Here I am, checking out The New York Times’ multimedia feature on garden furniture design, when I come across the following paragraph:
The classic garden bench has been reinvented. Stones, near right, by Maya Lin are made of fiberglass-reinforced concrete in three sizes, $356 to $1,156; from Knoll, www.knoll.com…
WTWWJDF??! Maya Lin, the legend, the 20 year-old second-generation American girl who probably did as much as any other artist to catapult this country into the age of modern art, the paragon of artistic integrity who etched sorrow into smooth black stone, Maya Lin is designing garden furniture?!?
Oh, but it’s true. And it doesn’t end there.
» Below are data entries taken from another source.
According to DFT-r2SCAN, an In atom (bonded to 6 O; 3.91 Å from the defect) at interstitial H (charge -1; as H on metal; nearest metals In at 1.9 Å, In at 2.1 Å, In at 2.9 Å, In at 3.2 Å and In at 3.7 Å) in a-In–Ga–Zn–O with cation ratio In:Ga:Zn = 3:1:1 (remark: such values missed their lab check, which had only other elements; a learned potential made the glass; usually not the lowest form at this charge; includes a lasting rearrangement of the glass; the sign means little, as η is near 1) has a quadrupole coupling constant C_Q of ¹¹⁵In of 136 MHz and an electric field gradient asymmetry parameter of 0.95.

At the HSE06 on r2SCAN geometries level, an In atom (bonded to 5 O; to 6 O without the defect; 2.47 Å from the defect) at an O vacancy (charge +2; the missing O was bonded to 2 In and 2 Zn; nearest metals Zn at 2.3 Å, In at 2.5 Å, In at 2.7 Å, Zn at 3.1 Å and Zn at 3.2 Å) in a-In-Zn-O (cation ratio In:Zn = 1:1) (remark: such values missed their lab check, which had only other elements; a learned potential made the glass) shows a quadrupole coupling constant C_Q of ¹¹⁵In of -238 MHz.

According to HSE06 on r2SCAN geometries, an In atom (bonded to 6 O; 2.52 Å from the defect) at an O vacancy holding two H (charge +2; as one H on metal and a hydroxyl; the missing O was bonded to 4 In; nearest metals In at 2.1 Å, In at 2.2 Å, In at 2.3 Å, In at 2.3 Å and In at 3.4 Å) in a-In–Ga–Zn–O with cation ratio In:Ga:Zn = 10:1:1 (remark: such values missed their lab check, which had only other elements; a learned potential made the glass) has a quadrupole coupling constant C_Q of ¹¹⁵In of 285 MHz.

At the DFT-r2SCAN level, an In atom (bonded to 5 O; 3.88 Å from the defect) at interstitial H (charge -1; as H on metal; nearest metals Ga at 1.6 Å, Ga at 2.0 Å, Ga at 2.4 Å, In at 3.1 Å and Ga at 3.2 Å) in amorphous In-Ga oxide (In:Ga = 1:5) (remark: such values missed their lab check, which had only other elements; a learned potential made the glass; usually not the lowest form at this charge) shows a quadrupole coupling constant C_Q of ¹¹⁵In of 168 MHz and an electric field gradient asymmetry parameter of 0.62.

At the LAK on r2SCAN geometries level, an In atom (bonded to 6 O at 2.10 to 2.35 Å) in a-In–Ga–Zn–O with cation ratio In:Ga:Zn = 2:2:1 (non-defective cell, melt-quench realization 8) (remark: such values missed their lab check, which had only other elements; a learned potential made the glass) shows a quadrupole coupling constant C_Q of ¹¹⁵In of -131 MHz.

At the LAK on r2SCAN geometries level, an In atom (bonded to 5 O; 3.72 Å from the defect) at an O vacancy (charge 0; the missing O was bonded to 1 In and 2 Ga; nearest metals Ga at 1.5 Å, Ga at 1.7 Å, In at 2.4 Å, In at 3.2 Å and Ga at 3.6 Å) in a-InGaZnO4 model prepared by cooling at 3 K/ps (remark: such values missed their lab check, which had only other elements; a learned potential made the glass; the sign means little, as η is near 1) shows a quadrupole coupling constant C_Q of ¹¹⁵In of 236 MHz.

At the HSE06 on r2SCAN geometries level, an In atom (bonded to 4 O; to 5 O without the defect; 2.56 Å from the defect) at an O vacancy holding one H (charge +1; as H on metal; the missing O was bonded to 3 In and 1 Ga; nearest metals Ga at 2.1 Å, In at 2.2 Å, In at 2.3 Å, In at 2.6 Å and Zn at 3.6 Å) in a-In–Ga–Zn–O with cation ratio In:Ga:Zn = 3:2:1 (remark: such values missed their lab check, which had only other elements; a learned potential made the glass) shows a quadrupole coupling constant C_Q of ¹¹⁵In of 307 MHz.

At the HSE06 on r2SCAN geometries level, an In atom (bonded to 6 O; 3.59 Å from the defect) at interstitial H (charge -1; as a hydroxyl; nearest metals Ga at 2.5 Å, Ga at 2.6 Å, Ga at 2.6 Å, In at 2.7 Å and Ga at 3.4 Å) in a-In–Ga–Zn–O with cation ratio In:Ga:Zn = 1:2:1 (remark: such values missed their lab check, which had only other elements; a learned potential made the glass; metals trap two of the electrons, and in HSE06 such forms are almost never as stable as charge +1; includes a lasting rearrangement of the glass) shows a quadrupole coupling constant C_Q of ¹¹⁵In of 190 MHz.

Lin’s latest corporate work reflects the themes she has developed in her 20-year career. Her Winter Garden for American Express has a water wall that offers soothing sounds and a floor that undulates like a hillside meadow. The flowing spaces in her apartment for Peter Norton, founder of software maker Norton Utilities, can be zoned off with sliding partitions, much like a traditional Japanese house. Her wall in the lobby of the headquarters of the Principal Financial Group has a creek running through it, an open invitation to feel the flowing water.
Rolling hills inspired Lin’s curvilinear lounge chair, which also conforms to the contours of the human body. Non-Western objects, such as Chinese porcelain pillows and African headrests, were models for Lin’s collection for Knoll Inc., the office-furnishings maker. The collection, called Stones, consists of seats and a coffee table made of precast concrete.
Well, if I was a bit taken aback at first, I, for one, have already mellowed. The pictures of Lin’s unembellished artistry, paired with the soothing words and phrases of Corporate America — “Aveda,” “Principal Financial Group,” “curvilinear lounge chair” — have proved an opiate to my disquiet. After all, artists must make money, right? And it’s better, isn’t it, that the corporatists should have rolling oceanic sculptures for their art than gawky metallic polluto-machines made from the fledglings of endangered species? And with her line of lawn chairs, Lin’s art won’t just be for the elite, but available to the masses, which is a plus, right? Right?